**What the exercise asks**.
Using the thread on cluster timeouts below, explain in one or two sentences why Chrissie generally recommends leaving parameters other than the token timeout alone.

[ClusterLabs] Establishing Timeouts

Tue Oct 11 03:39:24 EDT 2016

On 10/10/16 19:35, Eric Robinson wrote:
> Basically, when we turn off a switch, I want to keep the cluster from failing over before Linux bonding has had a chance to recover. 
> 
> I'm mostly interested in prventing false-positive cluster failovers that might occur during manual network maintenance (for example, testing switch and link outages). 
> 
> 
>>> Thanks for the clarification. So what's the easiest way to ensure 
>>> that the cluster waits a desired timeout before deciding that a re-convergence is > necessary?
> 
>> By raising the token (lost) timeout I would say.
> 
>> Please correct my (Chrissie) but I see the token (lost) timout somehow 
>> as resilience against static delays + jitter on top and the 
>> token_retransmits_before_loss_const
>> as resilience against packet-loss.
> 
> 

Yes, the token timeout is the recommended way to cope with such things.
Generally we recommend to leave the other parameters alone unless you
really know what you're doing or have had guidance from us or the the
Red Hat support team. Corosync adjusts several of the other parameters
according to the token timeout, so the relationship is not always as
simple as there just being a load of defaults.

Bear in mind that also increasing token_retransmits_before_loss_const
will increase the load on the network and the nodes in that cluster,
though the effect will probably be minimal. I do recommend testing any
values you come up with.

Chrissie

**Entries provided**.
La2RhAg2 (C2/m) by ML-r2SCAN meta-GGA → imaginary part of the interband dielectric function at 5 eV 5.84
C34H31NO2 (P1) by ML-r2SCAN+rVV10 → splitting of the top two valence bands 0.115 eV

...

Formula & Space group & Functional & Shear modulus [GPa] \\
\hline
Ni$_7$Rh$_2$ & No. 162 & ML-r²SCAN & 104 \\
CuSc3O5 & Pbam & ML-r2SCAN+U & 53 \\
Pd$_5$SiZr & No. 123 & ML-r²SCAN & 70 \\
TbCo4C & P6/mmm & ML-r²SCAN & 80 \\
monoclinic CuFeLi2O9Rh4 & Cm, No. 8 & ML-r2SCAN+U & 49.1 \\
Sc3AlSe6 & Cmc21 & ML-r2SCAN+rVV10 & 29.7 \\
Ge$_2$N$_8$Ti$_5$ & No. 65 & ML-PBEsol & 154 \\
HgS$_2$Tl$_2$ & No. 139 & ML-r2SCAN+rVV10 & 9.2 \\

**The answer**.
Corosync adjusts several of the other parameters according to the token timeout, so the relationship between them is not always as simple as a set of defaults.